The prudential regulator confirmed it is considering BUSSQ’s Federal Court appeal.
BUSSQ has lodged an appeal against a decision made by the Federal Court on 31 January, which found the trustee should have used the merits review process under the SIS Act over pursuing a judicial review in its challenge against APRA’s August 2024 action.
What BUSSQ was originally protesting in court was APRA’s decision in August last year to impose additional licence conditions on the trustee in response to concerns regarding serious misconduct within the Construction, Forestry and Maritime Employees Union (CFMEU), specifically its move to order a review of its four CFMEU-appointed directors.
At the time, APRA said it imposed additional licence conditions on both BUSSQ and United Super, the trustee for Cbus, to address concerns regarding “fitness and propriety processes and fund expenditure management”.
Citing public allegations of serious misconduct within the CFMEU and subsequent steps taken by governments and the Fair Work Commission, APRA said it “is concerned about the potential impact on trustees”.
Under the additional licence conditions, the trustees were obliged by APRA to review their compliance with the duty to act in the best interests of their members.
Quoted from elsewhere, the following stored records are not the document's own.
Within ML-r2SCAN with HSE06 band edges, N_O in ordered In0.5Ga1.5O3 [P-1, triclinic] (remark: further charges may be stable) is found to have a (-/0) CTL above the VBM of 2.0 eV.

Estimates, from a fitted model

For each compound: ML-estimated fundamental gap [electron volts]; ML-estimated thermal conductivity λ [W/(m K)]
K2Ga3AgSe6 is 1.9 0.71
Sr0.08Zn0.45Se0.35Pb0.92O0.2 is 0.61 0.58
KPdAsS4 is 1.6 1.7
TlInTe4Hg2 is 0.64 0.39
GdBiW3O11 is 3.4 1.5
IrSbSe4 is 1.0 3.4
SrSi6Ag18O22 is 2.3 1.2
Bi0.46Lu1.54Se2.82S0.18 is 1.1 0.77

Surrogate-model predictions for materials that may not exist (not first-principles results).

Calculations on R-3m Bi4Se3(0001) on a Pmn21 Cu2CdSiS4(110) substrate with ML-r2SCAN+rVV10 yield an interface dipole barrier of -0.3 eV.
Calculations on Pbam Ru5Si3(010) on Amm2 BaTiO3(100) with ML-r2SCAN+rVV10 yield an interface dipole barrier of 0.3 eV.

1. RbNd2NbO6 (space group R3m), at 300 K: ML-DFT (r2SCAN) heat capacity weighted anharmonic linewidth percent of frequency 2.45
2. NaSnP (space group R3m): ML-HSE06+D3 estimated least direct gap 2.06 eV
3. MgNiPt4Zn4 (space group Pm): ML-DFT (r2SCAN) sunlight absorbed by an opaque piece 34.6 %
4. Cu3SbAs (space group R-3m): ML-r2SCAN+rVV10 permittivity at 633 nm (ε2) 11.1
5. PbClF (space group P4/nmm): ML-r2SCAN+rVV10 hole mass (in the ab plane) 1.36 m_e
6. Ba2CaO3 (space group Immm), T = 300 K: ML-DFT (r2SCAN) lattice thermal conductivity 2.51 W/(m K)
7. HfPd7Sn2 (space group I4/mmm): ML-DFT (r2SCAN) unscreened plasma energy of free electrons 4.04 eV
8. DyMg2Zn2 (space group C2/m): ML-DFT (r2SCAN) interband ε2 (1.25 eV) 26.9
9. IrMnCr2O8 (space group Cmmm): ML-r2SCAN+U spin polarisation of current 76 %
10. FeCaAs (space group F-43m): ML-DFT (r2SCAN) size of the spin polarisation at Fermi level 18.5 %
11. NaBH4 (space group Ama2): ML-DFT (r2SCAN) distance to the next valence band 0.046 eV
12. RbOsH2Cl8 (space group P-1): ML-hybrid DFT (HSE06) estimated least direct gap 2.18 eV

formula	space group	case	theory	remark	result
Al0.75Ga0.25As0.5625Sb0.4375/In0.6875Al0.3125As0.3125P0.6875 heterojunction, (001) orientation, at the in-plane lattice constant of InP	-	-	ML-HSE06 + spin-orbit coupling	this method failed a lab check	VBM of the first layer relative to the second layer 0.45 eV
a-HfO2 with a crystalline HfMoC2 overlayer	-	-	ML-r²SCAN	a learned potential made the glass	unrelaxed interfacial separation energy per unit area 1.99 J m⁻²
tetragonal tribarium silicate	I4/mcm	-	ML-HSE	-	high-frequency relative permittivity 3.37
NiVTcO7	P-3	-	ML-r²SCAN	without LO-TO splitting	highest optical phonon frequency at Γ 997 cm⁻¹
BaZrO3	Pm-3m	Ba migration by the vacancy mechanism, charge: 2, path: the easiest	ML-r²SCAN on a learned potential's paths	-	E_m 4.32 eV
rhombohedral BiGa4In9P12	R3	temperature: 300	ML-r²SCAN	-	mean κ_lat at 300 K with no phonon–isotope scattering (r2SCAN phonon BTE) 14.6 W m⁻¹ K⁻¹
monoclinic Mo2Na3O10	P2_1/c	-	ML-r²SCAN and HSE06	-	high-frequency relative permittivity 2.70
Pb3Zn on amorphous SiO2	-	-	ML-r²SCAN	a learned potential made the glass; this method failed a lab check	EWF 3.93 eV
tetragonal Bi7Ti5ScY18	P4/nmm	(1 0 0) facet	ML-r²SCAN	-	workfunction 3.25 eV
Sr2ZnTeO6	C2/m	(11-1) surface	ML-r²SCAN	-	IP 5.32 eV
triclinic NiPdNaF6	P1	-	ML-HSE	-	predicted electronic band gap 2.69 eV
tantalum silicon lanthanum strontium oxide glass (Ta0.5Si0.21La0.18Sr0.11O2.05)	-	-	ML-r²SCAN	a learned potential made the glass	form. energy -3.16 eV atom⁻¹
rhombohedral Si2As3P3O12F12	R3m	-	ML-r²SCAN	-	predicted electronic band gap 5.46 eV
hexagonal HfNa5As6O12H3	P-6c2	-	ML-r²SCAN	-	predicted electronic band gap 3.50 eV
hexagonal NaRbSeO4	P6_3	-	ML-HSE	-	predicted electronic band gap 5.82 eV
cubic ZrO2(111) deposited on cubic InP(110)	-	-	ML-r²SCAN+rVV10 with HSE06 band edges	-	VBM of the film relative to the substrate -2.56 eV
hexagonal NiLa6Te2	P-62m	-	ML-HSE	-	predicted electronic band gap 0.00 eV
LaNbO4	P2/c	-	ML-HSE	-	high-frequency relative permittivity 4.29
YN	Fm-3m	(311) surface	ML-r²SCAN	-	surface energy per unit area 1.82 J m⁻²
stannite-type copper magnesium tin sulfide	-	-	ML-r²SCAN and PBEsol+U	-	static dielectric constant ε_0 11.0
trigonal BiPo2O5F	P3m1	-	ML-r²SCAN	-	ΔE_f -1.29 eV atom⁻¹
Al0.9375Ga0.0625As/AlAs0.875Sb0.125 on In0.25Al0.75As(001)	-	-	ML-HSE06 + spin-orbit coupling	this method failed a lab check	CBM of the second layer relative to the first layer 0.01 eV
FePt/diamond(001) interface	-	-	ML-r²SCAN	-	areal energy density of the interface 4.48 J m⁻²
P63/mmc Nb2AlC(0001) on P-4m2 AlInAs2(001) [zincblende (100)]	-	-	ML-r²SCAN+rVV10 with HSE06 band edges	this method failed a lab check	electron barrier height 0.58 eV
1. triclinic Ag₄Cl₅ (P-1): ML-r²SCAN+rVV10 plasma frequency 1.9 eV
2. tetragonal Hf₄Ir₃Zn (I4/mmm): ML-r2SCAN plasma frequency 3.7 eV
3. orthorhombic LaNi₃Ir₂ (Cmmm): ML-r2SCAN plasma frequency 4.1 eV
4. Y15Hf2SbPd (P-6): ML-r2SCAN plasma frequency 1.4 eV
5. SrSnAsPd4 (P3): ML-r2SCAN plasma frequency 3.2 eV
6. tetragonal Zr₄Sn₃Hg₂Ir₃ (P4₂/mcm): ML-r2SCAN plasma frequency 2.7 eV
7. monoclinic CuAu₆Sn (C2/m): ML-r2SCAN plasma frequency 6.6 eV
8. monoclinic Sc₂₀Si₄Ge₆Se₅S₅ (P2/m): ML-r2SCAN plasma frequency 2.6 eV
9. LaSc2MgHg4 (R-3m): ML-r2SCAN plasma frequency 3.6 eV
10. BaGaRu2Ge2 (P4mm): ML-r2SCAN plasma frequency 3.1 eV
11. tetragonal ScPtAs (I4₁md): ML-r2SCAN plasma frequency 2.3 eV
12. orthorhombic ScNiCu (Pnma): ML-r2SCAN plasma frequency 3.9 eV
13. tetragonal PdAgAuSn₂ (P4/nmm): ML-r2SCAN plasma frequency 5.8 eV
14. orthorhombic Ba₂RhPtIn₆ (Immm): ML-r2SCAN plasma frequency 2.6 eV
15. hexagonal Zr₅Cr₃N (P6₃/mcm): ML-r2SCAN plasma frequency 1.7 eV
16. orthorhombic AlPtCuIn (Pmmm): ML-r2SCAN plasma frequency 7.2 eV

“United Super and BUSSQ are each required to engage an independent expert to conduct a review in relation to the requirements under Prudential Standard SPS 520 Fit and Proper and the trustees’ compliance with the duty to act in the best financial interests of beneficiaries of the funds in making expenditure decisions,” the watchdog said in August.
BUSSQ contested these conditions and sought a judicial review, saying they were beyond APRA’s power and lacked clarity. Despite having the option for internal merits review under the SIS Act, BUSSQ opted for a judicial review, challenging both the conditions and their disclosure.
However, the court ruled against BUSSQ in January, deeming it more appropriate for the trustee to pursue a merits review instead of judicial review and resolve the issues more cost-effectively and efficiently.
“That is the course which should have been taken and it is the one which BUSSQ should pursue if it wishes to maintain its assertions as to the invalidity of APRA’s decisions,” Justice Derrington said.
Namely, the court ruled that pursuing merits review would have been the more appropriate course of action and ultimately declined to exercise its discretion for judicial review, advising that the decision-making process should be addressed through the review mechanisms outlined in the SIS Act.
In a statement on Wednesday, responding to BUSSQ’s appeal, APRA said it is “considering” the notice.
“Trustees of superannuation funds are required to act in the best financial interests of their members and to have appropriate processes in place for the assessment of the fitness and propriety of their directors,” APRA said.
“APRA’s decision to impose additional licence conditions in August 2024 was in response to prudential concerns that APRA had identified with BUSSQ’s compliance with these requirements.”
BUSSQ Super has approximately 73,000 members and $6.7 billion in funds under management.